Re: [PATCH 1/2 v2] fdmap(2)

From: Alexey Dobriyan
Date: Thu Sep 28 2017 - 06:10:37 EST


On 9/27/17, Andy Lutomirski <luto@xxxxxxxxxxxxxx> wrote:
> On Tue, Sep 26, 2017 at 12:00 PM, Alexey Dobriyan <adobriyan@xxxxxxxxx>
> wrote:
>> On Mon, Sep 25, 2017 at 09:42:58AM +0200, Michael Kerrisk (man-pages)
>> wrote:
>>> [Not sure why original author is not in CC; added]
>>>
>>> Hello Alexey,
>>>
>>> On 09/24/2017 10:06 PM, Alexey Dobriyan wrote:
>>> > From: Aliaksandr Patseyenak <Aliaksandr_Patseyenak1@xxxxxxxx>
>>> >
>>> > Implement system call for bulk retrieveing of opened descriptors
>>> > in binary form.
>>> >
>>> > Some daemons could use it to reliably close file descriptors
>>> > before starting. Currently they close everything upto some number
>>> > which formally is not reliable. Other natural users are lsof(1) and
>>> > CRIU
>>> > (although lsof does so much in /proc that the effect is thoroughly
>>> > buried).
>>> >
>>> > /proc, the only way to learn anything about file descriptors may not
>>> > be
>>> > available. There is unavoidable overhead associated with instantiating
>>> > 3 dentries and 3 inodes and converting integers to strings and back.
>>> >
>>> > Benchmark:
>>> >
>>> > N=1<<22 times
>>> > 4 opened descriptors (0, 1, 2, 3)
>>> > opendir+readdir+closedir /proc/self/fd vs fdmap
>>> >
>>> > /proc 8.31 Ä 0.37%
>>> > fdmap 0.32 Ä 0.72%
>>>
>>> From the text above, I'm still trying to understand: whose problem
>>> does this solve? I mean, we've lived with the daemon-close-all-files
>>> technique forever (and I'm not sure that performance is really an
>>> important issue for the daemon case) .
>>
>>> And you say that the effect for lsof(1) will be buried.
>>
>> If only fdmap(2) is added, then effect will be negligible for lsof
>> because it has to go through /proc anyway.
>>
>> The idea is to start process.
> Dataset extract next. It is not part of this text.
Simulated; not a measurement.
{"material": "amorphous Zn₁O₀.₇₃N₀.₁₈ on 4H-SiC", "family": "amorphous insulators on GaN and silicon carbide", "design": {"channel": "4H-SiC", "host": "Zn", "guest": null, "share": 0.3, "nitrogen": 0.2}, "what": "one periodic stack of amorphous Zn₁O₀.₇₃N₀.₁₈ and 4H-SiC(0001), with two interfaces", "formula": "Zn73C120H24N16O61Si120", "method": "Quenched from the melt with the learned potential PET-MAD, and partly relaxed in r²SCAN with the channel's inner planes held. The barriers use this stack's line-up, HSE06 edges for the channel, and dielectric-dependent PBE0 edges for the vibrating glass. The channel is two mirrored halves, whose backs are capped with hydrogen and face each other across a gap.", "check_against_measurements": {"summary": "Barriers for holes were compared with 18 photoemission values from three groups, mostly of simple oxides on GaN. A change of insulator within one group's values was 0.63 eV off, against 1.03 eV for predicting no change, but among the metal oxides alone it was hardly better than predicting no change. Barriers for electrons failed the same check (1.6 eV off, no better than no change), and oxynitrides, the interface's own dipole and the other properties are unchecked.", "properties": {"barrier for holes": {"bar": "missed, with an error in a change of 0.63 eV, where 0.5 was allowed and predicting no change gives 1.03", "least_change_taken_as_resolved": "0.65 eV"}}, "failed": {"barrier for electrons": "an error in a change of 1.63 eV, against a bar of 0.50 and 1.60 for predicting no change"}}, "known_limit": "Against 12 measured cases on GaN and SiC, ten of this method's conduction edges were within about 0.8 eV, as often high as low. MgO's was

In ideal world, only bynary system calls
>> would exist and shells could emulate /proc/* same way bash implement
>> /dev/tcp
>
> Then start the process by doing it for real and making it obviously
> useful. We should not add a pair of vaguely useful, rather weak
> syscalls just to start a process of modernizing /proc.
>
>>
>>> So, who does this new system call
>>> really help? (Note: I'm not saying don't add the syscall, but from
>>> explanation given here, it's not clear why we should.)
>>
>> For fdmap(2) natural users are lsof(), CRIU.
>
> lsof does:
>
> int
> main(argc, argv)
> int argc;
> char *argv[];
> {
> ...
> if ((MaxFd = (int) GET_MAX_FD()) < 53)
> MaxFd = 53;
> for (i = 3; i < MaxFd; i++)
> (void) close(i);
>
> The solution isn't to wrangle fdmap(2) into this code. The solution
> is to remove the code entirely.

What do you think about this code from OpenSSH?

/*
* Discard other fds that are hanging around. These can cause problem
* with backgrounded ssh processes started by ControlPersist.
*/
closefrom(STDERR_FILENO + 1);